Acme United Corp. v. St. Paul Fire & Marine Ins. Co., 2007 WL 186247 (7th Cir.)
A competitor sued Acme for making false and disparaging statements in Acme’s advertising (specifically, claims centered on the idea that in its ads and on its packages that its titanium scissor blades were better than stainless steel scissor blades, when its scissors contained negligible amounts of titanium). Acme tendered the lawsuit to its insurer St. Paul, which denied Acme’s request for coverage and disclaimed any duty to defend. Acme’s policy covered “advertising injury” (which was defined to include statements that disparaged others’ goods). Acme settled and sued St. Paul; the district court granted summary judgment to St. Paul, but the court of appeals reversed and remanded for entry of summary judgment in Acme’s favor and for a determination of damages.
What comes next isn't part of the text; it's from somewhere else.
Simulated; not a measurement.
{"formula": "ZrMn4As2", "space_group": "P4_2/mnm", "property": "electric field gradients and quadrupole couplings", "method": {"name": "r²SCAN", "program": "dft", "known_error": "In our tests on 74 crystals, none a known magnet or with a U, 83 quadrupole couplings lay typically 10% from the measured ones, but small ones can be far off, and in four salts with nearly degenerate d orbitals Fe's Mössbauer splittings were mostly 1.6 to 3 times too large."}, "notes": ["The gradients are for atoms at rest. Vzz is the tensor's principal value of largest size. A coupling is the size of eQVzz/h, for the isotope's tabulated quadrupole moment Q (Stone, IAEA, INDC(NDS)-0833, 2021).", "The gradients are those of the magnetic state, whose order, uneven filling of the orbitals or slight distortion can give a site a gradient or an asymmetry that the structure's symmetry forbids. Where it makes a site's atoms differ, the largest is given. An NQR line leaves out the hyperfine field of that order, which would split it.", "The remaining notes are on the crystal's structure and ground state.", "r²SCAN can give a metal moments that are too large, or that the real one lacks, and can choose the wrong order.", "r²SCAN's large moments on Mn made several metals' volumes over 5% too large in our tests."], "caution": "Some of these results are doubtful; see the notes after them.", "values": {"sites": {"Zr": {"Vzz_1e21_V_per_m2": -2.02, "asymmetry": 0.28, "isotope": "91Zr", "quadrupole_coupling_size_MHz": 8.61, "highest_NQR_line_MHz": 2.54}, "Mn": {"Vzz_1e21_V_per_m2": -4.2, "asymmetry": 0.23, "isotope": "55Mn", "quadrupole_coupling_size_MHz": 33.5, "highest_NQR_line_MHz": 9.95}, "As": {"Vzz_1e21_V_per_m2": 4.27, "asymmetry": 0.1, "Vzz_axis": "at right angles to c", "isotope": "75As", "quadrupole_coupling_size_MHz": 32.1, "highest_NQR_line_MHz": 16.1}}}, "structure": {"cell": {"a": 7.303, "c": 3.941}, "sites": [["Zr", "2a", 0, 0, 0], ["Mn", "8i", 0.1499, 0.5953, 0], ["As", "4f", 0.2955, 0.2955, 0]], "relaxed_in": "r²SCAN", "starting_structure": "a guess, made by putting other elements into another crystal's structure, and relaxing or resizing it with learned potentials"}, "ground_state": {"method": "r²SCAN", "program": "dft", "energy_above_hull_meV_per_atom": 88, "magnetic_order": "antiferromagnetic"}, "notes_on_the_results": {"notes": ["Among the atoms of As, Vzz lies along 2 different directions.", "By Löwdin's projections, As's p orbital along the axis of Vzz holds 1.35 electrons, and the two across it 1.36 each on average. These counts move charge from anions to cations, so they compare only between sites with like neighbours, and to about 0.03 electron. In our tests an imbalance of under 0.2 electron followed the gradient poorly.", "At Zr and Mn, a coarser mesh of k-points may change the gradient by up to a quarter, or by 0.04 × 10²¹ V/m² where it is small."]}, "run_times": {"this_property": ["r²SCAN single point with electric field gradients, 2 runs (14 atoms, spin-polarised): 2.1 min (400 k-points) and 2.6 min (882 k-points) on 16 vCPUs (Intel Xeon).", "r²SCAN single point (14 atoms, 400 k-points, spin-polarised): 2.0 min on 16 vCPUs (Intel Xeon).", "Together these used 1.8 vCPU-hours."]}}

The court of appeals found that the policy, and its use of the term “disparage,” was clear and unambiguous. The competitor’s complaint alleged that Acme made a false comparison, to the competitor’s detriment, sufficiently alleging “disparagement.” The district court denied coverage because, though the ads disparaged stainless steel scissors, they didn’t specifically disparage the competitor’s stainless steel scissors. The court of appeals found this unconvincing, given that the complaint specifically alleged that Acme’s statements were directed at the competitor’s products and that the competitor lost sales as a result. The court of appeals said it therefore didn’t need to decide whether an ad must specifically name another producer or product to “disparage” under the policy language, though it noted that the insurer could have written the policy to cover only situations in which a specific producer/product is named.
Comment: this really seems like a no-brainer: False advertising claims = advertising injury coverage. Assuming standing requirements are met, any producer of a product should be able to contest a party’s false advertising about that product, and that’s “advertising injury” under any reasonable interpretation of a standard advertising policy.
2 comments:
A competitor of ours is verbally slandering our company by stating that our product is a knock off of theirs. Does anyone know how to best proceed with this?
I can't give specific legal advice -- and free legal advice from the internet is worth what you pay for it anyway -- but it sounds like you want to consult a lawyer with experience in advertising law.